Fortunately, the treasure house of the past is still easily accessible to anyone with a library card. But be careful to read the book before you see the movie. I had read “The Lord Of The Rings” three times before Peter Jackson got his green light—so the freeze-dried husk of the CGI version will never mar my memories of the happiness I felt marching along with the Fellowship through Tolkien’s worlds. Or stalking Clancy’s cold-war villains from one end of the Earth to another. Or shivering from my immersion in the horror of King’s nightmare town, Kerry, Maine. How I wish I could still spend whole days there, day after day.

But this isn’t about me. My writer friend has brought into focus a dilemma that all modern writers face—subtle writing is to small audiences as simple writing is to big audiences (and big money). And I’m not suggesting that today’s writer has to ‘dumb-down’ their writing to be popular—I’m saying that the leeway enjoyed by earlier writers has contracted to a fine point—a tightrope that must be walked. Mass audiences actually require intelligence in their entertainment—but it must be a carefully monitored dose, administered with precise timing and dosage, from moment to moment in their favorite tales.

Stephen Spielberg cracked this code, creating movies that blew us away, while not insulting our intelligence. The use of levity is essential is his formula, but he also kept the mayhem and the fear going at all times.

And perhaps most restrictive of all, today’s popular stories must start with high drama—either dread, rage, sublime ecstasy, or just plain explosions.
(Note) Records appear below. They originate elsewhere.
## La2BiAlO6 (I4/m)
SCAN+rVV10 results
median energy of the optical transitions: 7.349 eV

## FeNi5As (P4/mmm)
PET-OMat-S (machine-learned potential) results
elastic constant C44: 93.14 GPa
Poisson's ratio (Hill average): 0.321
longitudinal speed of sound in a polycrystal: 5.628 km/s
transverse speed of sound in a polycrystal: 2.888 km/s
elastic Debye temperature: 419.4 K

## C20H8S2 (P21/c)
DSH results
calculated band gap: 3.55 eV

## Cs2KSbF6 (Fm-3m)
TASK results
calculated band gap: 5.74 eV

## HfZrTaSe6 (P3m1), +1% biaxial strain in the (0001) plane
r2SCAN+rVV10 results
density of states within about 0.2 eV of the Fermi level: 0.319 states/eV per atom

## Pt4CoRuCu8 (P2/m)
r2SCAN meta-GGA results
density of states within about 0.4 eV of the Fermi level: 0.500 states/eV per atom
spin polarisation near the Fermi level: -10.72 %
largest spin moment on one atom: 1.929 μB

## K2Ti4O9 (C2/m), uniaxially strained by -1.2% along [010]
HSE06 hybrid DFT results
lattice constant a: 18.62 Å
lattice constant b: 3.720 Å
lattice constant c: 12.05 Å
density: 3.440 g/cm³
mean distance to the nearest neighbour: 1.933 Å
shortest distance from K to its first shell of neighbours: 2.684 Å
measured: K2Ti4O9 (C2/m): a = 18.25, b = 3.79, c = 12.01 Å (on the paper's own axes)

## Cu2HgSnTe4 (Fmm2)
r2SCAN meta-GGA results
lattice constant a: 8.840 Å
lattice constant b: 8.867 Å
lattice constant c: 12.38 Å
density: 6.551 g/cm³
mean distance to the nearest neighbour: 2.644 Å
measured: Cu2HgSnTe4 (tetragonal, I-42m): density = 6.66 g/cm³ (directly measured density)

## UPdSb2 (P4/nmm), (001) plane strained biaxially by +2%
r2SCAN meta-GGA results
density of states within about 0.4 eV of the Fermi level: 0.672 states/eV per atom
largest spin moment on one atom: 2.322 μB

## Sn5SiC4 (Cm), at 16 GPa
r2SCAN meta-GGA results
volume: 15.1 Å³ per atom

## LiSn2Cl5 (P1), +2% biaxial strain in the (001) plane
HSE12 results
calculated band gap: 3.50 eV

## C34H28N4 (C2/m), at 6 GPa
BEEF-vdW results
volume: 8.1 Å³ per atom
measured: C34H28N4 (C2/m) at ambient pressure: volume = 10.25 Å³/atom (296 K, diffraction)

## Li2CaMgCl6 (R3)
DFT (PBEsol) results
lowest optical phonon at the zone centre (negative if imaginary): 92.37 cm⁻¹

## PrNi5 (P6/mmm), +2.4% biaxial strain in the (0001) plane, other dimensions held
DFT (PBEsol) results
mean distance to the nearest neighbour: 2.489 Å
shortest distance from Pr to its first shell of neighbours: 2.830 Å
longest distance from Pr to its first shell of neighbours: 3.141 Å

## Sc4Ga3Ge (Pmm2)
MACE-MPA-0 (machine-learned potential) results
volume: 19.9 Å³ per atom

## AuGeSb (F-43m)
DFT (PBEsol) results
bulk modulus: 90 GPa

## C3H5NS2 (P-1), at 1.5 GPa
HSE06+D3 results
calculated smallest direct gap: 3.777 eV
hole mass (harmonic mean over directions): 1.108 m_e

## W10O29 (P2/m), applied [001]–[010] shear of +2.4%
DFT (PBEsol) results
density of states within about 0.4 eV of the Fermi level: 0.117 states/eV per atom
shear stress: 1.445 GPa

## HfTiSn4Al6 (I-42m)
HSE06 hybrid DFT results
calculated band gap: 0.00 eV

## Ti5C4O (R-3m)
r2SCAN meta-GGA results
elastic constant C33: 463.8 GPa
elastic constant C44: 158.6 GPa
Poisson's ratio (Hill average): 0.217
longitudinal speed of sound in a polycrystal: 9.794 km/s
transverse speed of sound in a polycrystal: 5.888 km/s
elastic Debye temperature: 896.8 K

## Pd5Cd (C2/m)
PET-OMat-S (machine-learned potential) results
shear modulus (Hill average): 41.35 GPa
Young's modulus (Hill average): 113.1 GPa
Poisson's ratio (Hill average): 0.367
longitudinal speed of sound in a polycrystal: 4.207 km/s
transverse speed of sound in a polycrystal: 1.927 km/s
elastic Debye temperature: 256.5 K

## Na2ScBiSe2S2 (P2/m)
r2SCAN meta-GGA results
volume: 23.5 Å³ per atom

## Mg2SnSiAs4 (I-4), (100) plane strained biaxially by -1%
mTASK results
onset of strong absorption (10 per μm): 2.863 eV
reflectance at 589 nm: 23.97 %
refractive index at 589 nm: 2.919
extinction coefficient at 589 nm: 0.000
refractive index at 193 nm: 2.117
extinction coefficient at 193 nm: 2.117

## Ti4S5Te3 (Pm)
HSE06+D3(BJ) results
remark: doubtful: it includes the strain energy of another functional's geometry
formation energy: -1.27 eV per atom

My writer friend, in beginning with a busy, happy family scene, had failed to grasp me by the throat—but was that her failing, or mine?

4 responses to “The Bitch

    • When I was a bookworm, I had to forbid myself another book to get to sleep–nowadays nothing helps me sleep, but I have the luxury of sleeping as long as I need to. This puts me on a kilter from everyone else’s rhythm, but I don’t go out much, so I don’t notice.
      I’d prefer your method–it sounds like a great way to end the day.

  1. “just show me eye-candy with music, please.” It is not too hard to see why the revolution of music video’s has conquered the younger generations,(yo bitch) just please me, feed me, and pass me a beer !!